Without altering a single character, set down all of the data below.

(Data shown begins)

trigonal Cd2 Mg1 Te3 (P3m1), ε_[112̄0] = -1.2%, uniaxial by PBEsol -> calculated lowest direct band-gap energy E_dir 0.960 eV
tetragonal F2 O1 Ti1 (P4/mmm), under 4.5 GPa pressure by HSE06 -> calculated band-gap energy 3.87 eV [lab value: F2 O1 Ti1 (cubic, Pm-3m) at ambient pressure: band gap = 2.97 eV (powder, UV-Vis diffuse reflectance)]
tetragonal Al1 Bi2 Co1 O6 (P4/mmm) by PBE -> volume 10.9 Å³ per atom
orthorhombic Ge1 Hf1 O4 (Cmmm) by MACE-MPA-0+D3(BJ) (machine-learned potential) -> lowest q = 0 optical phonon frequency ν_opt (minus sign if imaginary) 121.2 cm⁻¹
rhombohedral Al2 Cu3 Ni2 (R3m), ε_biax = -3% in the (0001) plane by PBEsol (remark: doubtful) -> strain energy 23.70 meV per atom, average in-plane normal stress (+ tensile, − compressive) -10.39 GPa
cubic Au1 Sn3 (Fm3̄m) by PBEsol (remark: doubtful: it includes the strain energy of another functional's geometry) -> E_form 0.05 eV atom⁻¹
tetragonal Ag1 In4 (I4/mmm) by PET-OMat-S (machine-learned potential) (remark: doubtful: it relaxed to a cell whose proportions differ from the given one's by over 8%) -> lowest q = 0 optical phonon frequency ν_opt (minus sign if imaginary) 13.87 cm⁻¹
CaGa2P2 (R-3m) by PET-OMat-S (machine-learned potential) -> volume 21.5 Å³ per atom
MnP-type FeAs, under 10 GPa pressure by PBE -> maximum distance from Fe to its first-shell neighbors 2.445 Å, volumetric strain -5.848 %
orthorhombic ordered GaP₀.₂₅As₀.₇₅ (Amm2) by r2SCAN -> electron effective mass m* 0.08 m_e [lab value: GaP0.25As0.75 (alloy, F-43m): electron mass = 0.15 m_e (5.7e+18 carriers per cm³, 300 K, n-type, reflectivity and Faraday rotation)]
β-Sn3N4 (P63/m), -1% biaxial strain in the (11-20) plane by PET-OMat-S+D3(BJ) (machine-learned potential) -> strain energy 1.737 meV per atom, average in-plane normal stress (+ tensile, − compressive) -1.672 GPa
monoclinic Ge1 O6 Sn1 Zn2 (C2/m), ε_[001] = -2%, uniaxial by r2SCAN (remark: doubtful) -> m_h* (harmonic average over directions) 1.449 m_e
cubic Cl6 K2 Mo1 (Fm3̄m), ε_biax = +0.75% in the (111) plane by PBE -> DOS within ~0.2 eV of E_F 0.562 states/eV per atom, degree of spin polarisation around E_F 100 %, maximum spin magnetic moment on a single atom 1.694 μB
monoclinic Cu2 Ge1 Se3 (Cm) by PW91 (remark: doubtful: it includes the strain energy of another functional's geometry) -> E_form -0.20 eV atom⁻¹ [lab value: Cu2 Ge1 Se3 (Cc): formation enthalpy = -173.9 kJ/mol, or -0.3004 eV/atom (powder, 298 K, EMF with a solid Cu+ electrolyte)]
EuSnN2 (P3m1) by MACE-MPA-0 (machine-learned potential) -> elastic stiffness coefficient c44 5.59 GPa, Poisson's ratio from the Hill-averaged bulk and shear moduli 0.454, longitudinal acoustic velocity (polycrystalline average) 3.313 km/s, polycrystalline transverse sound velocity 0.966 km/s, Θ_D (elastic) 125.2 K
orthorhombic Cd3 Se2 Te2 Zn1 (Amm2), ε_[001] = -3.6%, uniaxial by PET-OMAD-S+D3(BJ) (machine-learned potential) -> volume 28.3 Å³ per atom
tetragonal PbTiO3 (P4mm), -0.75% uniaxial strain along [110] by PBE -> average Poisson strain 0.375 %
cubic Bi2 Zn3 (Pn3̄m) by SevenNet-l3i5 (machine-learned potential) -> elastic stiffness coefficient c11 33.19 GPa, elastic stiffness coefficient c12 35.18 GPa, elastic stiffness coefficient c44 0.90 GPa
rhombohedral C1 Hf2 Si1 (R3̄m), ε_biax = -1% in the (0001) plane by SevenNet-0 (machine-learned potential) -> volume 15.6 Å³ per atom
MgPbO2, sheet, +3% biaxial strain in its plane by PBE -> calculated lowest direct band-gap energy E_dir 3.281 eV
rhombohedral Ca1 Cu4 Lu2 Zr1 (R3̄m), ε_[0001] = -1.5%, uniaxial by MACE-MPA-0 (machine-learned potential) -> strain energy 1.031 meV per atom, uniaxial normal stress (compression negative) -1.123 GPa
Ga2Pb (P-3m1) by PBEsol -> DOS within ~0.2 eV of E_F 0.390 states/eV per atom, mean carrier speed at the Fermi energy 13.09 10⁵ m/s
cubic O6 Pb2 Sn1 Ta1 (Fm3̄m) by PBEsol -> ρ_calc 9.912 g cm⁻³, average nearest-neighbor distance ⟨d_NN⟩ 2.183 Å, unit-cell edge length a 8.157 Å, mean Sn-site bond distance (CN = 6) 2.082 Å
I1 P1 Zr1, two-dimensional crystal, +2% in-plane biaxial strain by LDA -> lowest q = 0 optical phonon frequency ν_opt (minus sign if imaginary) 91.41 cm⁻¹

(Data shown ends)

● Exercise output:
trigonal Cd2 Mg1 Te3 (P3m1), ε_[112̄0] = -1.2%, uniaxial by PBEsol -> calculated lowest direct band-gap energy E_dir 0.960 eV
tetragonal F2 O1 Ti1 (P4/mmm), under 4.5 GPa pressure by HSE06 -> calculated band-gap energy 3.87 eV [lab value: F2 O1 Ti1 (cubic, Pm-3m) at ambient pressure: band gap = 2.97 eV (powder, UV-Vis diffuse reflectance)]
tetragonal Al1 Bi2 Co1 O6 (P4/mmm) by PBE -> volume 10.9 Å³ per atom
orthorhombic Ge1 Hf1 O4 (Cmmm) by MACE-MPA-0+D3(BJ) (machine-learned potential) -> lowest q = 0 optical phonon frequency ν_opt (minus sign if imaginary) 121.2 cm⁻¹
rhombohedral Al2 Cu3 Ni2 (R3m), ε_biax = -3% in the (0001) plane by PBEsol (remark: doubtful) -> strain energy 23.70 meV per atom, average in-plane normal stress (+ tensile, − compressive) -10.39 GPa
cubic Au1 Sn3 (Fm3̄m) by PBEsol (remark: doubtful: it includes the strain energy of another functional's geometry) -> E_form 0.05 eV atom⁻¹
tetragonal Ag1 In4 (I4/mmm) by PET-OMat-S (machine-learned potential) (remark: doubtful: it relaxed to a cell whose proportions differ from the given one's by over 8%) -> lowest q = 0 optical phonon frequency ν_opt (minus sign if imaginary) 13.87 cm⁻¹
CaGa2P2 (R-3m) by PET-OMat-S (machine-learned potential) -> volume 21.5 Å³ per atom
MnP-type FeAs, under 10 GPa pressure by PBE -> maximum distance from Fe to its first-shell neighbors 2.445 Å, volumetric strain -5.848 %
orthorhombic ordered GaP₀.₂₅As₀.₇₅ (Amm2) by r2SCAN -> electron effective mass m* 0.08 m_e [lab value: GaP0.25As0.75 (alloy, F-43m): electron mass = 0.15 m_e (5.7e+18 carriers per cm³, 300 K, n-type, reflectivity and Faraday rotation)]
β-Sn3N4 (P63/m), -1% biaxial strain in the (11-20) plane by PET-OMat-S+D3(BJ) (machine-learned potential) -> strain energy 1.737 meV per atom, average in-plane normal stress (+ tensile, − compressive) -1.672 GPa
monoclinic Ge1 O6 Sn1 Zn2 (C2/m), ε_[001] = -2%, uniaxial by r2SCAN (remark: doubtful) -> m_h* (harmonic average over directions) 1.449 m_e
cubic Cl6 K2 Mo1 (Fm3̄m), ε_biax = +0.75% in the (111) plane by PBE -> DOS within ~0.2 eV of E_F 0.562 states/eV per atom, degree of spin polarisation around E_F 100 %, maximum spin magnetic moment on a single atom 1.694 μB
monoclinic Cu2 Ge1 Se3 (Cm) by PW91 (remark: doubtful: it includes the strain energy of another functional's geometry) -> E_form -0.20 eV atom⁻¹ [lab value: Cu2 Ge1 Se3 (Cc): formation enthalpy = -173.9 kJ/mol, or -0.3004 eV/atom (powder, 298 K, EMF with a solid Cu+ electrolyte)]
EuSnN2 (P3m1) by MACE-MPA-0 (machine-learned potential) -> elastic stiffness coefficient c44 5.59 GPa, Poisson's ratio from the Hill-averaged bulk and shear moduli 0.454, longitudinal acoustic velocity (polycrystalline average) 3.313 km/s, polycrystalline transverse sound velocity 0.966 km/s, Θ_D (elastic) 125.2 K
orthorhombic Cd3 Se2 Te2 Zn1 (Amm2), ε_[001] = -3.6%, uniaxial by PET-OMAD-S+D3(BJ) (machine-learned potential) -> volume 28.3 Å³ per atom
tetragonal PbTiO3 (P4mm), -0.75% uniaxial strain along [110] by PBE -> average Poisson strain 0.375 %
cubic Bi2 Zn3 (Pn3̄m) by SevenNet-l3i5 (machine-learned potential) -> elastic stiffness coefficient c11 33.19 GPa, elastic stiffness coefficient c12 35.18 GPa, elastic stiffness coefficient c44 0.90 GPa
rhombohedral C1 Hf2 Si1 (R3̄m), ε_biax = -1% in the (0001) plane by SevenNet-0 (machine-learned potential) -> volume 15.6 Å³ per atom
MgPbO2, sheet, +3% biaxial strain in its plane by PBE -> calculated lowest direct band-gap energy E_dir 3.281 eV
rhombohedral Ca1 Cu4 Lu2 Zr1 (R3̄m), ε_[0001] = -1.5%, uniaxial by MACE-MPA-0 (machine-learned potential) -> strain energy 1.031 meV per atom, uniaxial normal stress (compression negative) -1.123 GPa
Ga2Pb (P-3m1) by PBEsol -> DOS within ~0.2 eV of E_F 0.390 states/eV per atom, mean carrier speed at the Fermi energy 13.09 10⁵ m/s
cubic O6 Pb2 Sn1 Ta1 (Fm3̄m) by PBEsol -> ρ_calc 9.912 g cm⁻³, average nearest-neighbor distance ⟨d_NN⟩ 2.183 Å, unit-cell edge length a 8.157 Å, mean Sn-site bond distance (CN = 6) 2.082 Å
I1 P1 Zr1, two-dimensional crystal, +2% in-plane biaxial strain by LDA -> lowest q = 0 optical phonon frequency ν_opt (minus sign if imaginary) 91.41 cm⁻¹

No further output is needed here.